Home » Local option sales tax proposal approved by Kentucky House panel

Local option sales tax proposal approved by Kentucky House panel

Frankfort, Ky. – A proposed constitutional amendment that could allow cities and counties to levy a local option sales and use tax for specific projects has cleared a House committee.

If passed by the House and Senate, House Bill 2 would let statewide voters decide this fall on a proposed constitutional amendment that would allow state lawmakers to give local governments the power to enact an up-to-1 percent tax for a specific local projects for a limited time, if the tax is approved in a local referendum. The tax would be discontinued once a project is paid off or a certain number of years has passed, whichever comes first, according to the legislation.

The proposal, sponsored by House Speaker Greg Stumbo, D-Prestonsburg, and House Minority Floor Leader Jeff Hoover, R-Jamestown, cleared its first hurdle when it was approved today by the House Elections, Constitutional Amendments and Intergovernmental Affairs Committee.

“It’s actually a three-tier process,” Stumbo said of the steps taken to enact a local option sales and use tax. “The people of Kentucky would be given the option as a constitutional amendment and then if, in fact, it were to be passed as enabling legislation (by the General Assembly) then the city council or the governing body … would have to identify a project and vote to put that proposal before the people and then the people themselves would have to vote on it.”

Local option sales taxes are now allowed to be levied by at least one local government in 38 states including every state bordering Kentucky except Indiana, according to the Kentucky League of Cities. City and counties in Kentucky have never had local option sales tax authority under the current state constitution.

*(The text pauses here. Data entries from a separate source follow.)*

Crystal	Space group	Method	High-frequency dielectric constant
Rb2CdSn2S4	No. 45	ML-r2SCAN meta-GGA	5.56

Neural-network predictions (not simulated directly):

crystal & space group & system & functional & remark & result \\
\hline
ordered Ga$_{0.75}$Al$_{0.25}$N & P3m1 & - & ML-DFT-HSE06 & - & estimated E$_{gap}$ 3.61 eV \\
ZnAl$_2$SnO$_5$ & I4mm & - & ML-DFT-HSE06 & - & estimated E$_{gap}$ 3.05 eV \\
TeSeO4 & P42/n & O vacancy & ML-DD-RSH-CAM & further charges may be stable & donor level (1+/0) above E$_v$ 2.46 eV \\
P6$_3$/mmc vanadium aluminum carbide (0001)/Pbcn calcium metaniobate (010) interface & - & - & ML-r²SCAN+rVV10 with HSE06 band edges & this method failed a lab check & n-type Schottky barrier 0.97 eV \\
Estimates, from a fitted model

compound | ML-estimated volume per atom [Å³]
KCr3Cl4S7 is 22.2
LiEuSnS$_4$ is 23.0
CeScN$_2$ is 13.74
Ge$_6$H$_{12}$C$_4$N$_2$O$_{13}$ is 10.70
Ga$_7$Rh$_3$ is 15.46
In$_2$DyRuZn$_6$ is 17.41
Li$_2$BeS$_2$ is 15.11
AgH$_7$Cl$_6$O$_2$F$_4$ is 14.81
B2MnC2 is 8.13
Rb$_2$TeCl$_{0.84}$F$_{5.16}$ is 20.9
NaZr$_2$AlP$_4$O$_{16}$ is 13.75
CeClGa is 24.7
NdGe2HLi6 is 15.36
Fe0.9Mn0.1O is 10.28
NaLa$_3$O$_5$ is 15.77
Sr2ScN2Cl is 19.07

Predictions of a model fitted to DFT:

LuP2O2N3 (space group Pnma, #62) was studied in ML-r²SCANh, where its static k value equals 10.6.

Values estimated by a neural network for known or invented materials (not first-principles results).

Task: estimate the ML-DD-RSH-CAM result for V_O in LuAG (Al5Lu3O12) (remark: further charges may be stable).
Answer: (1+/0) charge transition level above the VBM 5.14 eV

Task: estimate the ML-HSE06 result for Cu3Al3Te3S2O9 in P-1.
Answer: predicted band gap 1.11 eV

Task: estimate the ML-r²SCAN result for SrTiB2O6 in R-3 (T/K = 300).
Answer: monoisotopic lattice thermal conductivity 5.4 W/mK

Q: What does ML-r²SCAN+rVV10 give for C5H7N3OS in P-1?
A: The hole effective mass m_p* is 6.2 mₑ.

Q: What does ML-r²SCAN give for In and Co on each other's sites in Co20In3B6 in Fm-3m (charge: 0)?
A: The ΔE for site exchange of a nearby atom pair is 1.17 eV.

Task: estimate the ML-r²SCAN result for Y6Sb4PtRh(11-20) in R3m.
Answer: electron work function 3.62 eV

Q: What does ML-r²SCAN+rVV10 with HSE06 band edges give for the interface between Ni (111) and BaF2 (110)?
A: The n-type Schottky barrier height is 3.72 eV.

Q: What does ML-r²SCAN+rVV10 give for amorphous As21Se45Y34 (remark: a learned potential made the glass)?
A: The energy of formation from the elements is -1.40 eV atom⁻¹.

Q: What does ML-r²SCAN+rVV10 give for PaTlCl6 in R-3?
A: The hole effective mass m_p* is 2.07 mₑ.

Task: estimate the ML-r²SCAN0 result for Mg2SiO4 in Pnma.
Answer: ε_∞ 2.60

Task: estimate the ML-r²SCAN result for GaIn2Ba8 in C2/m.
Answer: electrical resistivity at 300 K 186 μΩ cm

Q: What does ML-r²SCAN give for RhSc4Sb in C2/c?
A: The unscreened plasma frequency is 1.70 eV.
According to ML-r²SCAN+rVV10, the (1-10) surface plane of CuGe2K4Zn (P1) has a surface energy of 0.34 J/m².

According to ML-r²SCAN+U, Ca4Fe3MnO20Sn4Zn4 (Pmm2) has a formation energy of -2.11 eV per atom.

According to ML-r²SCAN, the (001) surface plane of MoNZr (P4/nmm) has a work function of 2.74 eV.

According to ML-r²SCAN+rVV10, tin ditelluride (SnTe2) (P2_1/c) (remark: without LO-TO splitting) has a highest zone-center phonon frequency of 193 cm⁻¹.

At the ML-r²SCAN+rVV10 level, the (010) surface plane of Al3Br3SSe2 (Pccn) shows a surface energy of 0.12 J/m².

According to ML-r²SCAN, Cr2Se4Tl (Fd-3m) has a plasma frequency of 1.72 eV.

At the ML-r²SCAN+rVV10 level, the (10-14) surface of NaCrO2 (R-3m) shows an ionization potential of 3.69 eV.

According to ML-DFT-LDA, the (121) surface plane of AuCu6O8 (Immm) has a work function of 5.91 eV.

At the ML-r²SCAN level, the NbPd3/Si (001) interface, with segregated As shows an interface energy of 0.06 J/m².

At the ML model of a dielectric-dependent hybrid + spin-orbit coupling level, β-Ga2O3/β-Al1.25Ga0.75O3 on β-Al0.75Ga1.25O3(−201) (remark: this method failed a lab check) shows an electron barrier from the first layer into the second of 1.07 eV.

According to ML-r²SCAN+rVV10, N16H14S4 (P-1) has a mean electron effective mass of 4.8 electron masses.

At the ML-r²SCAN level, Pt-doped Al at 550 K shows a free energy of segregation to grain boundaries of -0.57 eV.

At the ML-r²SCAN with HSE06's shift level, a-Ga25Ag19Se56 (at.%) (remark: a learned potential made the glass; this method failed a lab check) shows a predicted Tauc gap of 1.36 eV.

According to ML-r²SCAN+rVV10, the (001) surface plane of O8STe3 (P-1) has an ionization potential of 6.74 eV.

At the ML-r²SCAN level, Al2Cu2La (I4/mmm) shows a shear modulus of 41.2 GPa.

According to ML-HSE, amorphous Al44Mg34Si17Ti5 oxide (remark: a learned potential made the glass) has a predicted gap with tail states of 4.79 eV.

ML estimates for possibly hypothetical materials

[ML-HSE06 with spin–orbit coupling] Hg0.6875Mg0.3125S/AlAs0.5Sb0.5 on GaAs0.0625Sb0.9375(001) (remark: this method failed a lab check): conduction band lineup (AlAs0.5Sb0.5 measured from Hg0.6875Mg0.3125S) = 1.2 eV
[ML-DFT-r2SCAN] triclinic Au3WScO [No. 1]: intraband plasma frequency = 3.3 eV
[ML-HSE06 with spin–orbit coupling] AlGaN (Al content 81.25%)/In0.25Al0.3125Ga0.4375N heterostructure (substrate: GaN(0001)) (remark: this method failed a lab check): valence band lineup (Al0.8125Ga0.1875N measured from In0.25Al0.3125Ga0.4375N) = -0.5 eV
[ML-r2SCAN+rVV10 with HSE06 band edges] I-42d CuAlS2(101) on F-43m InP(110): valence band lineup (CuAlS2 measured from InP) = -0.3 eV
[ML-DFT-r2SCAN] Zr5Ga9Co2Rh [I4/mcm]: B_0 = 133 GPa
[ML-DFT-r2SCAN] tetragonal Sn2Li4SrBaTe8 [No. 89], (110) slab: surface energy = 0.3 J m-2
[ML-DFT-r2SCAN] monoclinic TaMg2N3 [No. 15], (51-1) slab, from the bulk band edges: VBM depth below vacuum = 4.7 eV
[ML-DFT-r2SCAN] tetragonal Al8PdHf2 [No. 123], (001) slab: workfunction = 4.3 eV
[ML-r2SCAN+rVV10] SrAgP(10-10) (P6_3/mmc) deposited on Cu3VSe4(100) (P-43m) (remark: this method failed a lab check): W_sep = 0.9 J m-2
[ML-DFT-r2SCAN] orthorhombic InBa2F7 [No. 33]: B_0 = 56 GPa
[ML-r2SCAN+rVV10 with HSE06 band edges] TbHg(100) (Pm-3m) on CsPbF3(100) (Pm-3m) (remark: this method failed a lab check; 4f levels left out): Φ_Bn = 1.1 eV
[ML-r2SCAN+U and PBEsol+U] triclinic Ni3Mn12Pa12SrO48 [No. 2]: low-frequency dielectric constant = 24
[ML-r2SCAN and HSE06] CuNa2CoO2 [I4/mmm]: low-frequency dielectric constant = 8
[ML-DFT-HSE06] monoclinic GaAg2CsO3 [No. 11], (010) slab, from the bulk band edges: VBM depth below vacuum = 5.2 eV
[ML-r2SCANh] triclinic Sn8ZnMg7As12P4 [No. 1]: estimated band-gap energy = 1.6 eV
[ML-r2SCAN+U] monoclinic Ni2PbF8 [No. 5]: m_e* = 0.7 m₀
[ML-r2SCAN+rVV10 with HSE06 band edges] CaHCl(001) (P4/nmm)/BiOCl(001) (P4/nmm) interface: valence band lineup (CaHCl measured from BiOCl) = 1.1 eV
[ML-DFT-r2SCAN] Nb2CuGa [P4/mmm]: intraband plasma frequency = 5.6 eV
[ML-r2SCAN+rVV10] monoclinic C11H8FeI3N3O [No. 12]: E_f = -0.1 eV atom⁻¹
[ML-r2SCAN+rVV10] monoclinic UKBS4 [No. 11], (101) slab: VBM depth below vacuum = 4.4 eV
[ML-r2SCAN+rVV10] Au(111)–TiAl-terminated Ti3AlN(001) interface (remark: this method failed a lab check): W_sep = 3.4 J m-2
[ML-HSE06 with spin-orbit coupling where it matters, over all directions] orthorhombic MgSiN2 [No. 33]: m_e* = 0.4 m₀
[ML-r2SCAN+rVV10 with HSE06 band edges] Nb3Sn(100) (Pm-3n) on SrN6(011) (Fddd) (remark: this method failed a lab check): Φ_Bn = 1.7 eV
[ML-r2SCAN+D3] a-As32Ga9Ge8Te42Se9 (remark: a learned potential made the glass): estimated E_g (without band tails) = 1.1 eV
[ML-DFT-r2SCAN] triclinic PuNaF5 [No. 2], (101) slab, from the bulk band edges: VBM depth below vacuum = 7.3 eV
[ML-r2SCAN+rVV10] bilayer Mo3Se4 (remark: this method failed a lab check): work of separation W_sep = 0.36 J m-2
[ML-DFT-r2SCAN] crystalline Mo3AlC4 gate on HfO2 (remark: a learned potential made the glass): unrelaxed W_sep = 2.0 J m-2
[ML-r2SCAN+rVV10 with HSE06 band edges] R-3 ZnPtF6(01-12) on R-3m CuCrO2(1-102): valence band lineup (ZnPtF6 measured from CuCrO2) = -2.2 eV
[ML-DFT-r2SCAN] triclinic PtS2 [No. 1], neutral S monovacancy, under sulfur-rich conditions: defect formation enthalpy ΔH_f = 1.8 eV
[ML-DFT-HSE06] tetragonal Al2MgSiP4 [No. 121]: estimated band-gap energy = 2.2 eV
[ML-DFT-HSE06] orthorhombic Li9K4Cs3Te8 [No. 62]: estimated band-gap energy = 3.0 eV
[ML-DFT-r2SCAN] trigonal CuPdZr2Ge2 [No. 156]: B_0 = 145 GPa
orthorhombic Sb5Nb3O15 in Pnc2 / ML-r²SCAN+rVV10 / effective mass of a hole (m*h): 2.43 m_0
tetragonal Ca4Sb2O in I4/mmm, F_O defect / ML-r²SCAN+rVV10 with HSE06 band edges (remark: further charges may be stable) / (+1/0) defect level above the top of the valence band: 1.54 eV
double perovskite La2ZnTiO6, Zn_Ti defect / ML-HSE (remark: further charges may be stable) / (+1/0) defect level above the top of the valence band: 0.38 eV
C6H9NO4 in P212121, O vacancy / ML-DD-RSH-CAM (remark: further charges may be stable) / acceptor ionization energy (0/-1): 7.24 eV
trigonal Tl3In9Si2Te13 in P3m1, (11-22) surface plane, from the bulk band edges / ML-r²SCAN / ionization energy: 5.02 eV
trigonal Ca2GeTc2TeO14 in P-31c / ML-r²SCAN+U+rVV10 / G: 35.5 GPa
monoclinic SiNb3 in Cc, Nb–Si antisite pair, charge: 0 / ML-r²SCAN / E_f (close antisite pair): 2.40 eV
cubic zinc indium oxide ZnIn2O4 in Fd-3m, Cr_Zn defect / ML-r²SCAN with HSE06 band edges (remark: further charges may be stable) / acceptor ionization energy (0/-1): 3.51 eV
orthorhombic intermetallic Pd3Mn2Ga in Cmc2_1, V_Mn× defect, Mn-rich / ML-r²SCAN / E_f: 1.44 eV
RuAl(110) in contact with TiSi-terminated Ti5Si3(0001) / ML-r²SCAN+rVV10 (remark: this method failed a lab check) / separation work: 3.99 J/m^2
amorphous 69Ta2O5-18Ga2O3-13Nb2O5 (mol%) / ML-r²SCAN (remark: a learned potential made the glass) / dielectric constant κ (static): 16.9
trigonal intermetallic PdNb2Os3 in P-3m1, (10-11) surface plane / ML-r²SCAN / electron work function: 4.31 eV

Formula  Symmetry  Theory  Remark  Result
amorphous gallium aluminum zinc silicon oxide (Ga0.4Al0.27Zn0.22Si0.11O1.445)  -  ML-r²SCAN+rVV10  a learned potential made the glass  Young's modulus 107 GPa
rhombohedral Sr2SeS (01-12)  R3m  ML-r²SCAN+rVV10  -  surface energy 0.7 J/m²
junction between KTaO3 and KSbO3 (substrate: NdGaO3(001))  -  an ML model of a dielectric-dependent hybrid with spin–orbit coupling  this method failed a lab check  hole barrier from the first layer into the second 0.2 eV
hexagonal niobium selenide Nb3Se4  P63/m  ML-r²SCAN  without LO-TO splitting  highest zone-center phonon frequency 288 cm⁻¹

ML estimates for real and hypothetical materials (not simulated directly)

Q: What does ML-r²SCAN+rVV10 give for amorphous 56.5Al₂O₃–17.6La₂O₃–11.1B₂O₃–14.8SiO₂ (mol%) (remark: a learned potential made the glass)?
A: The ΔEf is -3.25 eV/atom.

Q: What does ML-DFT (r2SCAN) give for TiCoRuSi (F-43m)?
A: The ΔHf is -0.72 eV/atom.

Q: What does ML-hybrid DFT (HSE06) give for Tl₅Ga₅Ag₂Se₁₆ (Pmma, no. 51)?
A: The predicted bandgap is 1.07 eV.

Task: estimate the ML-DFT (r2SCAN) result for trivanadium silicide on top of β-Ga₂O₃(001).
Answer: interfacial energy σ 0.16 J m⁻²

Task: estimate the ML-r²SCAN+rVV10 result for Cu₂MgSiSe₄ (I4̄2m, no. 121).
Answer: isotope-pure κph at T = 300 K, averaged over directions (BTE, r2SCAN) 4.5 W/m-K

Q: What does ML-r²SCAN+rVV10 with HSE06 band edges give for monolayer phosphorene/cobalt disilicide (111) (remark: this method failed a lab check)?
A: The n-type Schottky barrier is 0.56 eV.

Task: estimate the ML-r²SCAN+rVV10 result for a-Sb₃₂Se₄₀As₂₈ (remark: a learned potential made the glass).
Answer: Young's modulus 20.9 GPa

Q: What does ML-DFT (r2SCAN) give for Ti₅Ge₃ on top of InAlAs₂(001)?
A: The interfacial energy σ is 0.42 J m⁻².

Task: estimate the ML-DFT (r2SCAN) result for La₂Pt₂Cu (Immm, no. 71).
Answer: compression modulus 97 GPa

Q: What does ML-r²SCAN+D4 give for the (110) surface of ScOCl (Pmmn)?
A: The ionisation energy is 7.83 eV.

Q: What does an ML model of a dielectric-dependent hybrid + SOC give for the junction between silver niobate and yttrium scandate on a (001) CaSnO₃ substrate (remark: this method failed a lab check)?
A: The VBO (AgNbO₃ − YScO₃) is 0.91 eV.

Task: estimate the ML-DFT (r2SCAN) result for ErBO3 (P-1).
Answer: shear modulus of elasticity 63 GPa

Task: estimate the ML-DFT (r2SCAN) result for K₂SrV₄O₁₂ (P4/nbm, no. 125) (remark: without LO-TO splitting).
Answer: highest Γ-point phonon frequency 997 cm⁻¹

Task: estimate the ML-DFT (r2SCAN) result for N in Cu at 400 K.
Answer: ΔG_seg (bulk → GB) -0.68 eV

Q: What does ML-DFT (r2SCAN) give for Ni₅Rh₄Cu (C2/m, no. 12)?
A: The ΔHf is 0.04 eV/atom.

Q: What does ML-r²SCAN with HSE06 band edges give for HfH2 on AlSb(110) (remark: this method failed a lab check)?
A: The n-type Schottky barrier is 0.79 eV.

Output of a DFT surrogate (not first-principles results)

ML-r2SCAN meta-GGA run on C5 O2 Ta5 (No. 4) finished: shear modulus = 171 GPa
ML-r2SCAN meta-GGA run on Ti0.43Si0.36Al0.16Y0.05O1.895 glass (remark: a learned potential made the glass) finished: formation energy = -3.0 eV/atom
ML-HSE06 + SOC run on GaSb/In0.875Ga0.125As0.5P0.5 heterojunction, coherently strained to (001)-oriented InP (remark: this method failed a lab check) finished: hole barrier from the first layer into the second = 1.0 eV
ML-DFT (PBEsol) run on Rb2 Zn3 (No. 164) finished: formation energy = 0.0 eV per atom
ML-r2SCAN meta-GGA run on PtSc/amorphous HfSiO4 gate stack (remark: a learned potential made the glass) finished: unrelaxed work of separation = 2.1 J/m²
ML-r2SCAN meta-GGA run on N2 S1 Sc4 Zn1 (No. 187), neutral vacancy on the zinc sublattice (VZn), at the Zn-rich extreme finished: formation energy = 1.3 eV
an ML model of a dielectric-dependent hybrid + SOC run on β-Al0.75In0.25GaO3/β-Al0.75In0.5Ga0.75O3 heterojunction, coherently strained to (001)-oriented β-Ga2O3 (remark: this method failed a lab check) finished: hole barrier from the first layer into the second = -0.1 eV
ML-r2SCAN meta-GGA run on Al3 Co5 Pt7 (No. 107) finished: predicted band gap = 0.0 eV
Surrogate-model predictions for materials that may not exist

Calculations on La4GeSb2Te in P2/m with ML-GW (G0W0 from HSE06) yield an estimated band gap of 0.20 eV.
With ML-r²SCAN+rVV10, we obtain for CoAl(110) on BaO-ended BaZrO3(001) (cubic perovskite structure) (remark: this method failed a lab check) a separation work of 0.85 J m-2.
Calculations on Mg2BeGa5Co2Ni in P21/m with ML-r2SCAN meta-GGA yield an enthalpy of formation of -0.20 eV per atom.
With ML-r2SCAN meta-GGA, we obtain for orthorhombic Pd1 Sn1 Tm1 in Pnma a plasma energy ħω_p of 3.95 eV.
Calculations on tetragonal Cu4 In3 La6 Ni6 Pb1 in I4/mmm with ML-r2SCAN meta-GGA yield an estimated band gap of 0.00 eV.
With an ML model of a dielectric-dependent hybrid with spin–orbit coupling, we obtain for the LaAl$_{0.5}$Y$_{0.5}$O$_3$–Ca$_{0.5}$Pb$_{0.5}$ZrO$_3$ heterointerface (substrate: LaInO$_3$(001)) (remark: this method failed a lab check) a valence band lineup (first layer measured from the second layer) of -0.91 eV.
Calculations on amorphous Fe49Co37Zr14 with ML-r2SCAN meta-GGA (remark: a learned potential made the glass) yield a ρ of 7.90 g/cc.
With ML-r²SCAN+D3, we obtain for amorphous Si26Ga7Sb8Te24Se35 (remark: a learned potential made the glass) a ΔE$_{form}$ of -0.22 eV per atom.
Calculations on tetragonal F7 Fe1 Zr1 in P4$_2$/n with ML-r²SCAN+U yield a CBM effective mass of 36 m₀.
Calculations on monolayer PtS2 on Ti(0001) with ML-r²SCAN+rVV10 with HSE06 band edges (remark: this method failed a lab check) yield an electron Schottky barrier of 1.95 eV.
With ML-r2SCAN meta-GGA, we obtain for the (S_Ni + Ni_S) defect complex in cubic Cr1 Ni3 S4 in P-43m (charge: 0) an antisite pair formation energy (nearby sites) of 3.28 eV.
With ML-r2SCAN meta-GGA, we obtain for Ba3MgSb2O9 in P-1 a static dielectric constant of 17.0.
Calculations on amorphous SiO$_2$/HfO$_2$ with a mixed-oxide dipole layer (75% Pa, 25% Mo) with ML-r2SCAN meta-GGA (remark: a learned potential made the glass; this method failed a lab check; the HfO2 is largely crystalline) yield a ΔV$_{th}$ of -0.260 V.
Calculations on amorphous Zr–Nb–Sn–O (18.2 at.% Zr, 8.6 at.% Nb, 5.1 at.% Sn and 68.1 at.% O) with ML-r²SCAN with HSE06's shift (remark: a learned potential made the glass; this method failed a lab check) yield an estimated Tauc band gap of 4.29 eV.
Calculations on orthorhombic iron diselenide (101) on top of rhombohedral antimony telluride (0001) with ML-r²SCAN+rVV10 (remark: this method failed a lab check) yield an ideal work of separation (W$_{sep}$) of 0.37 J m-2.
With ML-r²SCAN with HSE06 band edges, we obtain for the PdCu$_3$/gallium nitride (0001) interface (remark: this method failed a lab check) an electron Schottky barrier of 1.26 eV.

Stumbo compared the proposed legislation to the Kentucky Education Reform Act, or KERA, which increased funding for public education in the Commonwealth following its passage in 1990.

“If we say to Kentuckians, as we did 26 years ago with the KERA legislation, ‘we’re going to ask you to pay more, but we’re going to show you where it’s going,’ in that instance for education—in this instance they’d be able to see exactly what it’s going for, and I believe that’s the way in modern times that we have to approach these funding situation,” said Stumbo.

Legislation similar to HB 2 passed the House by a vote of 62-35 in 2015 but did not pass the Senate.

HB 2 now goes to the full House for consideration.